Document text>
Commit Graph

290 Commits

Author SHA1 Message Date
Tang Chen 0197518cd3 memory-hotplug: remove memmap of sparse-vmemmap
Introduce a new API vmemmap_free() to free and remove vmemmap
pagetables.  Since pagetable implements are different, each architecture
has to provide its own version of vmemmap_free(), just like
vmemmap_populate().

Note: vmemmap_free() is not implemented for ia64, ppc, s390, and sparc.

[mhocko@suse.cz: fix implicit declaration of remove_pagetable]
Signed-off-by: Yasuaki Ishimatsu <isimatu.yasuaki@jp.fujitsu.com>
Signed-off-by: Jianguo Wu <wujianguo@huawei.com>
Signed-off-by: Wen Congyang <wency@cn.fujitsu.com>
Signed-off-by: Tang Chen <tangchen@cn.fujitsu.com>
Cc: KOSAKI Motohiro <kosaki.motohiro@jp.fujitsu.com>
Cc: Jiang Liu <jiang.liu@huawei.com>
Cc: Kamezawa Hiroyuki <kamezawa.hiroyu@jp.fujitsu.com>
Cc: Lai Jiangshan <laijs@cn.fujitsu.com>
Cc: Wu Jianguo <wujianguo@huawei.com>
Cc: Ingo Molnar <mingo@elte.hu>
Cc: Thomas Gleixner <tglx@linutronix.de>
Cc: "H. Peter Anvin" <hpa@zytor.com>
Signed-off-by: Michal Hocko <mhocko@suse.cz>
Signed-off-by: Andrew Morton <akpm@linux-foundation.org>
Signed-off-by: Linus Torvalds <torvalds@linux-foundation.org>
2013-02-23 17:50:12 -08:00
Wen Congyang 24d335ca36 memory-hotplug: introduce new arch_remove_memory() for removing page table
For removing memory, we need to remove page tables.  But it depends on
architecture.  So the patch introduce arch_remove_memory() for removing
page table.  Now it only calls __remove_pages().

Task details> According to the commit graph, for which architectures is vmemmap_free() not implemented?

Raw data>
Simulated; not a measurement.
{"formula": "Sc4Ag3Sn", "space_group": "P4/mmm", "property": "electric field gradients and quadrupole couplings", "method": {"name": "r²SCAN", "program": "dft", "known_error": "In our tests on 74 crystals, 83 quadrupole couplings of various elements lay typically 10% from the measured ones, and within 25% four times in five, though small ones can be far off."}, "notes": ["The gradients are for atoms at rest. Vzz is the tensor's principal value of largest size. A coupling is the size of eQVzz/h, for the isotope's tabulated quadrupole moment Q (Stone, IAEA, INDC(NDS)-0833, 2021). A site's number counts its element's sites in the structure's order.", "Spin–orbit coupling is left out, which can move the gradients at and beside Sn. In our tests it moved some heavy elements' by next to nothing, and Bi's in Bi₂Se₃ by over half."], "caution": "Some of these results are doubtful; see the notes after them.", "structure": {"cell": {"a": 4.876, "c": 6.936}, "sites": [["Sc", "4i", 0, 0.5, 0.241], ["Ag", "1a", 0, 0, 0], ["Ag", "1b", 0, 0, 0.5], ["Ag", "1c", 0.5, 0.5, 0], ["Sn", "1d", 0.5, 0.5, 0.5]], "relaxed_in": "r²SCAN", "starting_structure": "a calculated one from the Alexandria database"}, "values": {"sites": {"Sc": {"Vzz_1e21_V_per_m2": -0.37, "asymmetry": 0.99, "isotope": "45Sc", "quadrupole_coupling_size_MHz": 1.97, "highest_NQR_line_MHz": 0.377}, "Ag1": {"Vzz_1e21_V_per_m2": 0.41, "asymmetry": 0.0}, "Ag2": {"Vzz_1e21_V_per_m2": -3.87, "asymmetry": 0.0}, "Ag3": {"Vzz_1e21_V_per_m2": 4.71, "asymmetry": 0.0}, "Sn": {"Vzz_1e21_V_per_m2": -1.33, "asymmetry": 0.0}}}, "ground_state": {"method": "r²SCAN", "program": "dft", "energy_above_hull_meV_per_atom": 45, "magnetic_order": "none"}, "notes_on_the_results": {"notes": ["At Ag1, Ag2, Ag3 and Sn, a coarser mesh of k-points may change the gradient by up to a quarter, or by 0.04 × 10²¹ V/m² where it is small.", "Where the asymmetry is near 1, Vzz's sign and axis say little."]}, "run_times": {"this_property": ["r²SCAN single point with electric field gradients (8 atoms, 2,304 k-points): 13 s on 16 vCPUs (AMD EPYC).", "r²SCAN single point with electric field gradients (8 atoms, 1,134 k-points): 20 s on 4 vCPUs (AMD EPYC).", "Together these used 4.8 vCPU-minutes."]}}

Solution for this problem> ia64, ppc, s390, and sparc